▶ WHAT TO PRODUCE
Retype every entry precisely and keep each line whole.

Stored data entries
crystal	space group	system	method	remark	result	measured
LaY3Te4	Cmmm	neutral La vacancy, 32-atom cell	MVS	-	density of states within about 0.4 eV of the Fermi energy 0.529 states/eV per atom	-
Ta₂Sn₃S₂Se₈	P3m1	-	SCAN+rVV10	-	density of states within about 0.4 eV of the Fermi energy 0.297 states/eV per atom	-
TaW₄(100) surface	I4/m	7.1 Å thin film	DFT (LDA)	doubtful: it includes the strain energy of another functional's geometry	E_surf 4.23 J/m2	-
Pt5Se9Te	Cm	-	rVV10	-	calculated VBM–CBM gap 0.00 eV	-
SrAu₄As₂	P4₂/mnm	neutral gold-on-arsenic antisite (Au_As), 28-atom supercell, elemental reference states	PET-OMat-S (machine-learned potential)	-	energy of formation -0.06 eV	-
Ba3Cr2O8	R-3m	Sr substituting for Ba (6-fold site), 1 in 6	DFT-PBEsol	doubtful: the cells may differ in a second way, such as a distortion that only some of them made, so their differences needn't come from the stated change	density of states within about 0.4 eV of the Fermi energy 0.399 states/eV per atom	-
CoPt₃Ni₃	R3m	-	EAM (force field)	-	C44 58.24 GPa; Poisson's ratio (Hill) 0.359; vL (polycrystal) 4.219 km s⁻¹; vt (polycrystal) 1.980 km s⁻¹; elastic Debye temperature θD 284.9 K	-
ordered Mg₀.₅Cd₀.₂₅Hg₀.₂₅Se	I4̄2m	bismuth atom occupying a mercury lattice site (Bi_Hg), 1 out of 4	DFT-r2SCAN	-	calculated maximum gap around the Fermi energy 1.375 eV; calculated ε(lowest unoccupied) − ε(highest occupied) 0.000 eV	-
Ba2La4As3N2	I4/mmm	-	DFT-PBEsol	-	mean atomic volume 27.3 Å^3/atom	-
Li₂MnZrSe₄	P2/m	neutral zirconium-on-lithium antisite (Zr_Li) (site 1 of 2), 32-atom supercell, elemental reference states	DFT-PBEsol	not the ground state	energy of formation -0.05 eV	-
HfSnGe2O8	Cmmm	-	r2SCAN+rVV10	-	electron band mass 0.30 m₀	-
ordered Hf₀.₃₇₅Zr₀.₃₇₅Ti₀.₂₅N	Cm	neutral zirconium-site vacancy (V_Zr) (site 2 of 3), supercell size: 48 atoms	DFT-r2SCAN	-	average outward displacement of the defect's nearest neighbors 0.072 Å; maximum atomic displacement in the host lattice 0.140 Å	-
HfCoNiGa(110) surface	F4̄3m	4.2 Å thin film	DFT-HSE06	-	net spin moment 0.21 μB/atom	-
TiPt₈	I4/mmm	gold atom occupying a platinum lattice site (Au_Pt) (next to 11 Pt and 1 Ti), Au doping level: 6.25%	DFT-PBEsol	-	density of states within about 0.4 eV of the Fermi energy 0.801 states/eV per atom	-
CoPt2Ni3	P3m1	-	PET-OMat-S (machine-learned potential)	-	bulk modulus B0 212 GPa	-
LaPdGa4	Cmcm	-	PET-OMat-S (machine-learned potential)	-	isotropic shear modulus μ (Hill approximation) 34.71 GPa; Young's modulus (Voigt–Reuss–Hill average) 89.57 GPa; Poisson's ratio (Hill) 0.290; vL (polycrystal) 4.011 km s⁻¹; vt (polycrystal) 2.180 km s⁻¹; elastic Debye temperature θD 267.4 K	-
half-Heusler ZrPdGe(110) surface	F4̄3m	4.3 Å thin film	DFT (LDA)	-	valence band maximum below the vacuum level 4.27 eV	-
LiCaBi(100) surface	Pnma	3.8 Å thin film	DFT-r2SCAN	-	calculated Eg^dir 1.284 eV	-
beta-B₃Si	-	-	B1WC	-	calculated maximum gap around the Fermi energy 2.218 eV; calculated ε(lowest unoccupied) − ε(highest occupied) 2.218 eV	band gap = 2.0 eV (diffuse reflectance)
MoPd₆Zn	P4/mmm	neutral boron interstitial defect (Bᵢ), supercell size: 32 atoms	DFT-PBEsol	-	density of states within about 0.4 eV of the Fermi energy 0.578 states/eV per atom	-
RbSrSb(100) surface	P4/nmm	5.6 Å thin film	DFT-r2SCAN	-	E_surf 0.34 J/m2	-
Ag₂CdSnS₂Se₂	Fmm2	bromine atom occupying a sulfur lattice site (Br_S), 1 out of 8	DFT-r2SCAN	-	calculated maximum gap around the Fermi energy 0.275 eV; calculated ε(lowest unoccupied) − ε(highest occupied) 0.000 eV	-
Nb2W2CN3	P3m1	Bi substituting for W (site 1 of 4), 8.33% Bi	DFT-r2SCAN	-	density of states within about 0.4 eV of the Fermi energy 0.265 states/eV per atom	-
kagome FeGe(101̄1) surface	-	4.8 Å thin film	DFT-HSE06	-	calculated VBM–CBM gap 0.00 eV	bulk FeGe (hexagonal kagome (CoSn type), P6/mmm): band gap = 0 eV (metallic, no gap)
SrMgZn₃O₅	Cm	-	MACE-MPA-0 (machine-learned potential)	-	formation enthalpy -1.93 eV atom⁻¹	-
MoRh3Al2	P4/mmm	-	DFT-r2SCAN	-	unit-cell parameter a 2.867 Å; cell length c 9.943 Å; calculated density 9.316 g/cm³; mean distance to the closest neighbouring atom 2.585 Å; average distance between Mo and its 12 nearest neighbours 2.793 Å	-
ordered Ba₀.₅Ca₀.₅O₁₀	I4/mmm	-	SevenNet-l3i5 (machine-learned potential)	doubtful: it includes the strain energy of another functional's geometry	ΔE_mix vs. P4/mmm BaO₁₀ and P4/mmm CaO₁₀ -13.47 meV/atom	-
Nb₅Se₄	I4/m	cobalt atom occupying a niobium lattice site (Co_Nb) (12-fold site), 1 out of 15	DFT-r2SCAN	-	unit-cell parameter a 9.910 Å; cell length c 3.427 Å; mean distance between the dopant and its 12 nearest neighbours 2.838 Å; relative variation of the volume per atom -1.332 %	-
LaRhPdP₂(100) surface	P4/nmm	8.4 Å thin film	DFT-HSE06	-	density of states within about 0.2 eV of the Fermi energy 0.420 states/eV per atom	-
rocksalt ScS	Fm3̄m	tantalum atom occupying a scandium lattice site (Ta_Sc), 1 out of 16	optPBE-vdW	-	substitution energy E_sub 3.58 eV	-
MnFe₂Ni₃	P4/mmm	copper atom occupying a nickel lattice site (Cu_Ni) (site 3 of 4), Cu doping level: 8.33%	DFT-PBEsol	-	density of states within about 0.4 eV of the Fermi energy 1.040 states/eV per atom; spin polarisation of the electronic states near the Fermi level 1.33 %; total spin magnetic moment of the cell 31.05 μB; largest atomic spin magnetic moment 2.546 μB	-
Sc₄FeRh₃	I4/mmm	neutral rhodium-site vacancy (V_Rh) (site 1 of 2), 32-atom supercell, elemental reference states	DFT-HSE06	doubtful: it includes the strain energy of another functional's geometry	energy of formation 3.81 eV	-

▶ SOLUTION TO THIS TASK
crystal	space group	system	method	remark	result	measured
LaY3Te4	Cmmm	neutral La vacancy, 32-atom cell	MVS	-	density of states within about 0.4 eV of the Fermi energy 0.529 states/eV per atom	-
Ta₂Sn₃S₂Se₈	P3m1	-	SCAN+rVV10	-	density of states within about 0.4 eV of the Fermi energy 0.297 states/eV per atom	-
TaW₄(100) surface	I4/m	7.1 Å thin film	DFT (LDA)	doubtful: it includes the strain energy of another functional's geometry	E_surf 4.23 J/m2	-
Pt5Se9Te	Cm	-	rVV10	-	calculated VBM–CBM gap 0.00 eV	-
SrAu₄As₂	P4₂/mnm	neutral gold-on-arsenic antisite (Au_As), 28-atom supercell, elemental reference states	PET-OMat-S (machine-learned potential)	-	energy of formation -0.06 eV	-
Ba3Cr2O8	R-3m	Sr substituting for Ba (6-fold site), 1 in 6	DFT-PBEsol	doubtful: the cells may differ in a second way, such as a distortion that only some of them made, so their differences needn't come from the stated change	density of states within about 0.4 eV of the Fermi energy 0.399 states/eV per atom	-
CoPt₃Ni₃	R3m	-	EAM (force field)	-	C44 58.24 GPa; Poisson's ratio (Hill) 0.359; vL (polycrystal) 4.219 km s⁻¹; vt (polycrystal) 1.980 km s⁻¹; elastic Debye temperature θD 284.9 K	-
ordered Mg₀.₅Cd₀.₂₅Hg₀.₂₅Se	I4̄2m	bismuth atom occupying a mercury lattice site (Bi_Hg), 1 out of 4	DFT-r2SCAN	-	calculated maximum gap around the Fermi energy 1.375 eV; calculated ε(lowest unoccupied) − ε(highest occupied) 0.000 eV	-
Ba2La4As3N2	I4/mmm	-	DFT-PBEsol	-	mean atomic volume 27.3 Å^3/atom	-
Li₂MnZrSe₄	P2/m	neutral zirconium-on-lithium antisite (Zr_Li) (site 1 of 2), 32-atom supercell, elemental reference states	DFT-PBEsol	not the ground state	energy of formation -0.05 eV	-
HfSnGe2O8	Cmmm	-	r2SCAN+rVV10	-	electron band mass 0.30 m₀	-
ordered Hf₀.₃₇₅Zr₀.₃₇₅Ti₀.₂₅N	Cm	neutral zirconium-site vacancy (V_Zr) (site 2 of 3), supercell size: 48 atoms	DFT-r2SCAN	-	average outward displacement of the defect's nearest neighbors 0.072 Å; maximum atomic displacement in the host lattice 0.140 Å	-
HfCoNiGa(110) surface	F4̄3m	4.2 Å thin film	DFT-HSE06	-	net spin moment 0.21 μB/atom	-
TiPt₈	I4/mmm	gold atom occupying a platinum lattice site (Au_Pt) (next to 11 Pt and 1 Ti), Au doping level: 6.25%	DFT-PBEsol	-	density of states within about 0.4 eV of the Fermi energy 0.801 states/eV per atom	-
CoPt2Ni3	P3m1	-	PET-OMat-S (machine-learned potential)	-	bulk modulus B0 212 GPa	-
LaPdGa4	Cmcm	-	PET-OMat-S (machine-learned potential)	-	isotropic shear modulus μ (Hill approximation) 34.71 GPa; Young's modulus (Voigt–Reuss–Hill average) 89.57 GPa; Poisson's ratio (Hill) 0.290; vL (polycrystal) 4.011 km s⁻¹; vt (polycrystal) 2.180 km s⁻¹; elastic Debye temperature θD 267.4 K	-
half-Heusler ZrPdGe(110) surface	F4̄3m	4.3 Å thin film	DFT (LDA)	-	valence band maximum below the vacuum level 4.27 eV	-
LiCaBi(100) surface	Pnma	3.8 Å thin film	DFT-r2SCAN	-	calculated Eg^dir 1.284 eV	-
beta-B₃Si	-	-	B1WC	-	calculated maximum gap around the Fermi energy 2.218 eV; calculated ε(lowest unoccupied) − ε(highest occupied) 2.218 eV	band gap = 2.0 eV (diffuse reflectance)
MoPd₆Zn	P4/mmm	neutral boron interstitial defect (Bᵢ), supercell size: 32 atoms	DFT-PBEsol	-	density of states within about 0.4 eV of the Fermi energy 0.578 states/eV per atom	-
RbSrSb(100) surface	P4/nmm	5.6 Å thin film	DFT-r2SCAN	-	E_surf 0.34 J/m2	-
Ag₂CdSnS₂Se₂	Fmm2	bromine atom occupying a sulfur lattice site (Br_S), 1 out of 8	DFT-r2SCAN	-	calculated maximum gap around the Fermi energy 0.275 eV; calculated ε(lowest unoccupied) − ε(highest occupied) 0.000 eV	-
Nb2W2CN3	P3m1	Bi substituting for W (site 1 of 4), 8.33% Bi	DFT-r2SCAN	-	density of states within about 0.4 eV of the Fermi energy 0.265 states/eV per atom	-
kagome FeGe(101̄1) surface	-	4.8 Å thin film	DFT-HSE06	-	calculated VBM–CBM gap 0.00 eV	bulk FeGe (hexagonal kagome (CoSn type), P6/mmm): band gap = 0 eV (metallic, no gap)
SrMgZn₃O₅	Cm	-	MACE-MPA-0 (machine-learned potential)	-	formation enthalpy -1.93 eV atom⁻¹	-
MoRh3Al2	P4/mmm	-	DFT-r2SCAN	-	unit-cell parameter a 2.867 Å; cell length c 9.943 Å; calculated density 9.316 g/cm³; mean distance to the closest neighbouring atom 2.585 Å; average distance between Mo and its 12 nearest neighbours 2.793 Å	-
ordered Ba₀.₅Ca₀.₅O₁₀	I4/mmm	-	SevenNet-l3i5 (machine-learned potential)	doubtful: it includes the strain energy of another functional's geometry	ΔE_mix vs. P4/mmm BaO₁₀ and P4/mmm CaO₁₀ -13.47 meV/atom	-
Nb₅Se₄	I4/m	cobalt atom occupying a niobium lattice site (Co_Nb) (12-fold site), 1 out of 15	DFT-r2SCAN	-	unit-cell parameter a 9.910 Å; cell length c 3.427 Å; mean distance between the dopant and its 12 nearest neighbours 2.838 Å; relative variation of the volume per atom -1.332 %	-
LaRhPdP₂(100) surface	P4/nmm	8.4 Å thin film	DFT-HSE06	-	density of states within about 0.2 eV of the Fermi energy 0.420 states/eV per atom	-
rocksalt ScS	Fm3̄m	tantalum atom occupying a scandium lattice site (Ta_Sc), 1 out of 16	optPBE-vdW	-	substitution energy E_sub 3.58 eV	-
MnFe₂Ni₃	P4/mmm	copper atom occupying a nickel lattice site (Cu_Ni) (site 3 of 4), Cu doping level: 8.33%	DFT-PBEsol	-	density of states within about 0.4 eV of the Fermi energy 1.040 states/eV per atom; spin polarisation of the electronic states near the Fermi level 1.33 %; total spin magnetic moment of the cell 31.05 μB; largest atomic spin magnetic moment 2.546 μB	-
Sc₄FeRh₃	I4/mmm	neutral rhodium-site vacancy (V_Rh) (site 1 of 2), 32-atom supercell, elemental reference states	DFT-HSE06	doubtful: it includes the strain energy of another functional's geometry	energy of formation 3.81 eV	-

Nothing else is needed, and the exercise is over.